For the data below, say how many lines contain "film". Only the number should be given.
※ ※ ※
{"formula": "hexagonal diamond Sn", "sg": "P63/mmc", "xc": "DFT-PBEsol", "lowest Γ-point phonon frequency excluding acoustic modes (imaginary reported as negative) [cm^-1]": 29.95}
{"formula": "tetragonal perovskite BTO", "xc": "DFT-PBEsol", "remark": "doubtful", "lowest Γ-point phonon frequency excluding acoustic modes (imaginary reported as negative) [cm^-1]": -102.1}
{"formula": "perovskite KTO", "xc": "DFT (LDA)", "lowest Γ-point phonon frequency excluding acoustic modes (imaginary reported as negative) [cm^-1]": 114.8, "average high-frequency dielectric constant": 5.471, "long-wavelength index of refraction (isotropic average)": 2.339, "optical birefringence (extraordinary minus ordinary)": 0.000, "measured": "electronic permittivity = 4.3 (single crystal, infrared reflectivity), refractive index = 2.24 (cubic perovskite, at 633 nm, 298 K)"}
{"formula": "antifluorite magnesium plumbide", "xc": "DFT-PBE", "lowest Γ-point phonon frequency excluding acoustic modes (imaginary reported as negative) [cm^-1]": 164.6}
{"formula": "Co₃S₄ (tricobalt tetrasulfide)", "sg": "Fd-3m", "case": "(001)-plane biaxial strain: +2.25%", "xc": "RPBE", "lowest Γ-point phonon frequency excluding acoustic modes (imaginary reported as negative) [cm^-1]": 114.7}
{"formula": "CoAgAl₂", "sg": "P4/mmm", "case": "(001)-plane biaxial strain: -3%", "xc": "PET-OMat-S (machine-learned potential)", "lowest Γ-point phonon frequency excluding acoustic modes (imaginary reported as negative) [cm^-1]": 74.38}
{"formula": "anatase TiO2", "sg": "I41/amd", "case": "-1% biaxial strain in the (110) plane", "xc": "DFT-PBEsol", "lowest Γ-point phonon frequency excluding acoustic modes (imaginary reported as negative) [cm^-1]": 140.0}
{"formula": "Pb₇S₂Se₅", "sg": "Immm", "xc": "PET-MAD-S 1.6 (machine-learned potential)", "lowest Γ-point phonon frequency excluding acoustic modes (imaginary reported as negative) [cm^-1]": -41.65}
{"formula": "TaN (tantalum mononitride)", "sg": "P6₃mc", "xc": "PET-MAD-S 1.6 (machine-learned potential)", "lowest Γ-point phonon frequency excluding acoustic modes (imaginary reported as negative) [cm^-1]": 110.5}
{"formula": "GeSnSe₄", "case": "nanosheet", "xc": "PET-OMAD-S (machine-learned potential)", "lowest Γ-point phonon frequency excluding acoustic modes (imaginary reported as negative) [cm^-1]": 62.83}
{"formula": "LaB₂", "sg": "P6/mmm", "case": "(11-20)-plane biaxial strain: +3%", "xc": "DFT-PBEsol", "lowest Γ-point phonon frequency excluding acoustic modes (imaginary reported as negative) [cm^-1]": 258.2}
{"formula": "NiCu₄Al₂", "sg": "R3m", "xc": "PET-OMat-S (machine-learned potential)", "lowest Γ-point phonon frequency excluding acoustic modes (imaginary reported as negative) [cm^-1]": 55.72}
{"formula": "InGaO3", "sg": "R-3", "case": "+2% biaxial strain in the (0001) plane", "xc": "r²SCAN+rVV10", "lowest Γ-point phonon frequency excluding acoustic modes (imaginary reported as negative) [cm^-1]": 135.4}
{"formula": "InScSTe₂", "case": "nanosheet", "xc": "DFT-PBEsol", "lowest Γ-point phonon frequency excluding acoustic modes (imaginary reported as negative) [cm^-1]": 22.68}
{"formula": "Hf₂SnSiO₈", "sg": "I-4m2", "case": "(100)-plane biaxial strain: +3%", "xc": "DFT-PBEsol", "lowest Γ-point phonon frequency excluding acoustic modes (imaginary reported as negative) [cm^-1]": -49.27, "average high-frequency dielectric constant": 4.439, "long-wavelength index of refraction (isotropic average)": 2.107}
{"formula": "NbMo", "sg": "Cmmm", "case": "+3% biaxial strain in the (100) plane", "xc": "PET-OMat-S (machine-learned potential)", "lowest Γ-point phonon frequency excluding acoustic modes (imaginary reported as negative) [cm^-1]": 169.8}
{"formula": "wurtzite GaAs", "sg": "P63mc", "xc": "DFT (LDA)", "lowest Γ-point phonon frequency excluding acoustic modes (imaginary reported as negative) [cm^-1]": 56.55}
{"formula": "SnSi₅C₄Ge₂", "sg": "P3m1", "xc": "SevenNet-0 (machine-learned potential)", "lowest Γ-point phonon frequency excluding acoustic modes (imaginary reported as negative) [cm^-1]": 47.51}
{"formula": "ReGe2", "sg": "I4/mmm", "xc": "DFT-r2SCAN", "lowest Γ-point phonon frequency excluding acoustic modes (imaginary reported as negative) [cm^-1]": 152.3}
{"formula": "GaSe", "case": "sheet, +1.5% biaxial strain in its plane", "xc": "DFT-PBEsol", "lowest Γ-point phonon frequency excluding acoustic modes (imaginary reported as negative) [cm^-1]": 52.49}
{"formula": "Na2TaNbO6", "sg": "R3", "case": "+1.5% biaxial strain in the (0001) plane, other dimensions held", "xc": "PET-OMat-S (machine-learned potential)", "lowest Γ-point phonon frequency excluding acoustic modes (imaginary reported as negative) [cm^-1]": 131.2}
{"formula": "anatase-type SnO2", "sg": "I41/amd", "case": "-3% biaxial strain in the (100) plane", "xc": "DFT-PBEsol", "lowest Γ-point phonon frequency excluding acoustic modes (imaginary reported as negative) [cm^-1]": 137.1, "average high-frequency dielectric constant": 4.002, "long-wavelength index of refraction (isotropic average)": 2.001, "measured": "unstrained SnO2 (rutile, P42/mnm): electronic permittivity = 3.92 (low temperature), refractive index = 2 (approximate)"}
{"formula": "RePdAgIn", "sg": "F-43m", "case": "fixed MnPdAgIn cell", "xc": "MACE-MPA-0 (machine-learned potential)", "lowest Γ-point phonon frequency excluding acoustic modes (imaginary reported as negative) [cm^-1]": 75.59}
{"formula": "SnSi₂Ge₃", "sg": "Imm2", "xc": "DFT-r2SCAN", "lowest Γ-point phonon frequency excluding acoustic modes (imaginary reported as negative) [cm^-1]": 73.40}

Q: What does optB88-vdW give for PdCu5 in Cmmm?
A: The mean density of states in a window of roughly ±0.2 eV centred on EF is 0.293 states/eV per atom.

Task: estimate the HSE06 result for a two-dimensional (2D) nanosheet of CdI₂ (cadmium(II) iodide).
Answer: computed maximum bandgap in the neighbourhood of the Fermi energy 3.481 eV and computed HOMO-LUMO energy gap ΔEHL 3.481 eV

Q: What does HSE06 give for Ta substituting for Nb (site 1 of 2) in NbIr in Pmma (1 in 12)?
A: The mean density of states in a window of roughly ±0.4 eV centred on EF is 0.675 states/eV per atom.

Q: What does HSE06 give for Cs2TeCl4Br2 in I4/mmm?
A: The volume is 36.2 Å³ per atom.

Q: What does PBEsol give for Rh2Te in P31m?
A: The mean density of states in a window of roughly ±0.4 eV centred on EF is 0.677 states/eV per atom.

Task: estimate the HSE06 result for the (110) surface of TiNb in Pm-3m (9.1 Å film).
Answer: computed band gap 0.00 eV

Task: estimate the optB88-vdW result for a neutral Sn vacancy in MgZn3Sn2O8 in C2/m (28-atom cell).
Answer: cell spin magnetic moment 4.001 μ_B and highest spin moment of any atom 0.635 μ_B

Task: estimate the PBEsol result for a Fe_Zn center in 2H-zinc(II) selenide (5.56% Fe-doped).
Answer: cell spin magnetic moment 4 μ_B and highest spin moment of any atom 3.190 μ_B

Task: estimate the WC result for a (100) slab of Na₃H₂I in Immm (d_slab = 8.6 Å).
Answer: IP 4.85 eV

Q: What does r²SCAN-L give for Cs₂Mg₂Zn₆As₃P₃ in C2 (remark: doubtful: it includes the strain energy of another functional's geometry)?
A: The energy of mixing ΔE_mix (reference states: CsMgZn₃As₃ and CsMgZn₃P₃, both in space group Pmm2) is 1.728 meV atom⁻¹.

Task: estimate the PBEsol result for MgCdAgCu in F222 (remark: doubtful: the cell and its end members may not have kept one structure).
Answer: energy of mixing ΔE_mix (reference states: MgAg₂Cu and MgCd₂Cu, both in space group I4/mmm) -23.53 meV atom⁻¹

Q: What does r²SCAN+D3(BJ)-ATM give for ScHf₂Ga₉ in P4/mmm?
A: The mean density of states in a window of roughly ±0.4 eV centred on EF is 0.318 states/eV per atom.

Task: estimate the vdW-DF2 result for the (101) surface of Ir3Si in I4/mcm (6.6 Å film).
Answer: work function φ 5.13 eV

Task: estimate the HSE06 result for a (010) slab of AgSnCrSe₃ in Cmcm (d_slab = 21.5 Å).
Answer: highest spin moment of any atom 3.070 μ_B

Task: estimate the SOGGA result for Cs2Sn2Cl5I in Amm2.
Answer: computed maximum bandgap in the neighbourhood of the Fermi energy 1.215 eV and computed HOMO-LUMO energy gap ΔEHL 1.215 eV

Task: estimate the LDA result for TaCoAl in P-62m.
Answer: mean density of states in a window of roughly ±0.4 eV centred on EF 0.646 states/eV per atom

Task: estimate the HSE06 result for Se substituting for S in a sheet of YSI (1 in 12).
Answer: electron affinity 3.51 eV

Q: What does WC give for the (001) surface of La5Pt2 in C2/c (3.6 Å film) (remark: doubtful: it includes the strain energy of another functional's geometry)?
A: The surface energy is 1.23 J/m².

Task: estimate the r2SCAN result for a (100) slab of NbW₈ in I4/mmm (d_slab = 9.5 Å).
Answer: surface energy 4.29 J/m²

Q: What does rev-vdW-DF2 give for Sc₂InAlN₄ in P4mm?
A: The computed minimum direct band gap is 0.417 eV.

Q: What does PBEsol give for a (100) film of CsCdAs (about 9 Å thick (on the ordered crystal's own axes), with P for the outermost As)?
A: The IP is 2.83 eV.

Task: estimate the BEEF-vdW result for a Hf_V center (site 2 of 4) in V₃S₅ in P-1 (1-in-12 replacement).
Answer: mean density of states in a window of roughly ±0.4 eV centred on EF 0.594 states/eV per atom, spin polarization ratio near the Fermi energy 10.80 %, cell spin magnetic moment 5.772 μ_B and highest spin moment of any atom 1.614 μ_B

Q: What does PBEsol give for Zn substituting for In (next to 3 Pd, 2 Pt and 6 Ti) in Ti2PtPdIn2 in P-6m2 (1 in 12)?
A: The mean density of states in a window of roughly ±0.4 eV centred on EF is 0.702 states/eV per atom.

Q: What does r²SCAN+rVV10 give for a (001) slab of TiVGe in P4/nmm (d_slab = 14.0 Å)?
A: The surface energy is 2.19 J/m².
※ ※ ※
* **WRITTEN RESPONSE**:
4